BP has posted better than expected profits of almost $2.8bn (£2.2bn) for the April to June period and has promised to shower its shareholders with higher dividends and share buy-backs over the rest of the year.
The company will lift its dividend payments while buying back stock worth $1.75bn over the next three months to bring its total buy-backs for the first half of the year to $3.5bn – and $7bn for 2024 as whole.
In total BP has paid out $14.8bn to shareholders since June 2023, the month that marked the start of the world’s first year-long breach of the 1.5C heating limit, according to an analysis by Global Witness.
Alice Harrison, head of fossil fuel campaigns at the campaign group, said: “While millions of us struggle with high temperatures and high bills, BP are raking in billions of profits, paying out massive dividends, and doubling down on dirty new oil and gas projects.”
The shareholder windfall comes after BP reported better-than-expected profits of $2.76bn for the three months to the end of June, compared with analyst forecasts of $2.54bn for the quarter.
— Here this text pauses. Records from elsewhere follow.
{"compound": "Fe4Ni", "space_group": "Fmmm, No. 69", "method": "r2SCAN+rVV10", "remark": "39% if the elements aren't told apart", "dominant facet family's share of the equilibrium crystal shape (ECS) area [%]": 23}
{"compound": "BiSc3Te2", "space_group": "Cmcm", "method": "r2SCAN+rVV10", "remark": "53% if the elements aren't told apart", "dominant facet family's share of the equilibrium crystal shape (ECS) area [%]": 35}
{"compound": "Hg8Bi", "space_group": "P-1", "method": "LDA", "remark": "55% if the elements aren't told apart", "dominant facet family's share of the equilibrium crystal shape (ECS) area [%]": 30}
{"compound": "La5AlTe4", "space_group": "I4/m, No. 87", "method": "r2SCAN+rVV10", "remark": "85% if the elements aren't told apart", "dominant facet family's share of the equilibrium crystal shape (ECS) area [%]": 51}
{"compound": "Nb8W", "space_group": "I4/mmm, No. 139", "method": "r²SCAN", "remark": "64% if the elements aren't told apart", "dominant facet family's share of the equilibrium crystal shape (ECS) area [%]": 36.5}
{"compound": "Mn4FeGe", "space_group": "C2/m, No. 12", "method": "r²SCAN", "remark": "45% if the elements aren't told apart", "dominant facet family's share of the equilibrium crystal shape (ECS) area [%]": 24}
{"compound": "Zr5OsIr2", "space_group": "Amm2, No. 38", "method": "r²SCAN", "remark": "30% if the elements aren't told apart", "dominant facet family's share of the equilibrium crystal shape (ECS) area [%]": 18}
{"compound": "Li2Ag5Cd5", "space_group": "C2/m, No. 12", "method": "r2SCAN+rVV10", "remark": "51% if the elements aren't told apart", "dominant facet family's share of the equilibrium crystal shape (ECS) area [%]": 26}
{"compound": "Co6Ni5", "space_group": "P-1, No. 2", "method": "r²SCAN", "remark": "73% if the elements aren't told apart", "dominant facet family's share of the equilibrium crystal shape (ECS) area [%]": 19}
{"compound": "PbLa5Te4", "space_group": "I4/m, No. 87", "method": "r2SCAN+rVV10", "remark": "93% if the elements aren't told apart", "dominant facet family's share of the equilibrium crystal shape (ECS) area [%]": 59}
{"compound": "Hf2Zr2O", "space_group": "P4/mmm, No. 123", "method": "r2SCAN+rVV10", "remark": "47% if the elements aren't told apart", "dominant facet family's share of the equilibrium crystal shape (ECS) area [%]": 30}
{"compound": "Fe2Co2Ge", "space_group": "R-3m", "method": "r²SCAN", "remark": "70% if the elements aren't told apart", "dominant facet family's share of the equilibrium crystal shape (ECS) area [%]": 39}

{"formula": "Ag4In3Sn2", "sg": "No. 12", "xc": "r2SCAN", "real part of the dielectric constant at a wavelength of 633 nm": -21, "imaginary dielectric function ε2(633 nm)": 19}
{"formula": "NpTaO4", "sg": "No. 13", "xc": "r2SCAN", "net magnetic moment μ [μ_B/atom]": 0.0}
{"formula": "SrNi2Si2", "sg": "Fddd", "xc": "r2SCAN", "shortest Ni–Si bond length [Å]": 2.27, "shortest Sr–Ni bond length [Å]": 3.21}
{"formula": "SrCuZnGe2", "sg": "No. 119", "xc": "r2SCAN", "DOS at the Fermi level [per eV per atom]": 0.22}
{"formula": "LaY3Se4", "sg": "No. 221", "xc": "r²SCAN+rVV10", "mean atomic volume [Å^3/atom]": 25}
{"formula": "PrV2Al20", "sg": "No. 227", "xc": "r2SCAN", "optical absorption per unit volume of a small spherical particle in water between 400 and 700 nm [μm²/μm³]": 11, "optical absorption per unit volume of a small spherical particle in water between 700 and 1350 nm [μm²/μm³]": 2.4}
{"formula": "SrTiF6", "sg": "Fm-3m", "xc": "r2SCAN", "E_hull [meV/atom]": 14, "cohesive energy [eV per atom]": 5.38, "density [g/cm^3]": 2.63}
{"formula": "ScGeSbO6", "sg": "No. 102", "xc": "HSE06", "calculated band gap [eV]": 3.8}
{"formula": "ZnPt2RhO6", "sg": "No. 65", "xc": "r2SCAN", "imaginary part of the dielectric constant due to interband transitions at 3 eV": 8.7, "imaginary part of the dielectric constant due to interband transitions at 5 eV": 6.7}
{"formula": "Tl3TaSe3S", "sg": "No. 160", "xc": "r²SCAN+rVV10", "pressure coefficient of the band gap dE_g/dP [meV/GPa]": -131, "calculated dE_g/d ln V [eV]": 3.45, "calculated direct-gap volume deformation potential aV [eV]": 3.45, "hydrostatic bulk modulus [GPa]": 26.3}
{"formula": "BaSr2Bi2", "sg": "No. 164", "xc": "HSE06", "calculated band gap [eV]": 1.3}
{"formula": "CuIrS2", "sg": "No. 12", "xc": "r2SCAN", "single-crystal elastic constant C46 [GPa]": -2.6}
{"formula": "Nb3CSb", "sg": "No. 63", "xc": "r2SCAN", "occupation n_4d per Nb atom": 4.2, "normalized first moment of the occupied Nb 4d projected density of states about EF [eV]": -2.89, "occupation n_2p per C atom": 3.2, "normalized first moment of the occupied C 2p projected density of states about EF [eV]": -4.49, "occupation n_5s per Sb atom": 1.4, "normalized first moment of the occupied Sb 5s projected density of states about EF [eV]": -10.80}
{"formula": "SmCH", "sg": "No. 12", "xc": "r2SCAN", "imaginary part of the dielectric constant due to interband transitions at 3 eV": 4.1, "imaginary part of the dielectric constant due to interband transitions at 5 eV": 2.6}
{"formula": "Au5SnSi", "sg": "No. 123", "xc": "r2SCAN", "ρλ product along the least favorable axis [×10⁻¹⁶ Ω m²]": 16.4}
{"formula": "LaCo3Si2", "sg": "No. 74", "xc": "r2SCAN", "occupation n_3p per Si atom": 2.9, "normalized first moment of the occupied Si 3p projected density of states about EF [eV]": -3.96}
{"formula": "BaCu2V2O8", "sg": "No. 122", "xc": "r2SCAN", "shortest V–O bond length [Å]": 1.67, "shortest Cu–O bond length [Å]": 1.92, "shortest Ba–O bond length [Å]": 2.75}
{"formula": "Zr2TaAg", "sg": "No. 47", "xc": "r2SCAN", "optical absorption per unit volume of a small spherical particle in water between 400 and 700 nm [μm²/μm³]": 16, "optical absorption per unit volume of a small spherical particle in water between 700 and 1350 nm [μm²/μm³]": 4.4}
{"formula": "Rb2CrU2Se6", "sg": "C2/m", "xc": "r²SCAN+rVV10", "shortest Cr–Se bond length [Å]": 2.64, "shortest U–Se bond length [Å]": 2.86, "shortest Rb–Se bond length [Å]": 3.40}
{"formula": "BaHI3O9", "sg": "No. 14", "xc": "r2SCAN", "absolute value of eQV_zz/h at the hydrogen nucleus [MHz]": 0.256, "highest zero-field quadrupole resonance frequency of the H nuclei [MHz]": 0.196}
{"formula": "NiIn2Te4", "sg": "P1", "xc": "HSE06", "calculated lowest direct bandgap [eV]": 1.25}
{"formula": "CaSc2ZrO6", "sg": "No. 146", "xc": "HSE06", "calculated band gap [eV]": 6.1}
{"formula": "YZn6Ga2", "sg": "No. 123", "xc": "r2SCAN", "occupation n_4d per Y atom": 2.3, "normalized first moment of the occupied Y 4d projected density of states about EF [eV]": -2.61, "occupation n_3d per Zn atom": 10, "normalized first moment of the occupied Zn 3d projected density of states about EF [eV]": -7.98, "occupation n_4s per Ga atom": 1.3, "normalized first moment of the occupied Ga 4s projected density of states about EF [eV]": -7.29}
{"formula": "C22H30FeO4", "sg": "No. 2", "xc": "r²SCAN+rVV10", "pressure coefficient of the band gap dE_g/dP [meV/GPa]": 30.5, "calculated dE_g/d ln V [eV]": -0.34, "calculated direct-gap volume deformation potential aV [eV]": -0.34, "hydrostatic bulk modulus [GPa]": 11.1}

The shares rose 2% in early trading on Tuesday.
The company warned investors earlier this month to expect “significantly lower” profit margins from its refining business, which could wipe between $500m and $700m from its earnings for the quarter.
It also told investors it would take a $2bn writedown resulting from a plan to scale back its refining operations at its Gelsenkirchen biofuels refinery in Germany by a third from next year in response to weaker demand.
The chief executive, Murray Auchincloss, said BP was committed to delivering “a simpler, more focused and higher-value company” by scaling back its green investments and pushing forward high-value fossil fuel projects.
In the last quarter BP gave the go-ahead to the Kaskida oil project in the Gulf of Mexico while cutting investment in its German biofuels refinery and ruling out further investment in offshore wind.
Instead, BP has set out plans to build between five and 10 green hydrogen projects this decade to help produce sustainable aviation fuel and decarbonise BP’s refining operations.
Auchincloss said BP was poised to go ahead with two green hydrogen projects, which produce the carbon-free gas through electrolysis using renewable power, at its Castellón refinery in Spain and at its Lingen plant in Germany.
Although the oil company’s underlying replacement cost profit – the metric most closely observed by City analysts – reached $2.8bn for the second quarter, its reported result showed a £129m loss, compared with a reported profit of £1.8bn in the same quarter last year, because of the refinery writedown.
Harrison said: “Fossil fuel companies like BP are turning a blind eye to climate breakdown, so now governments must act. Rather than propping up the climate-wrecking fossil fuel industry, we need them to make polluters pay for the damage they have already caused, and steer us towards a cleaner, greener future.”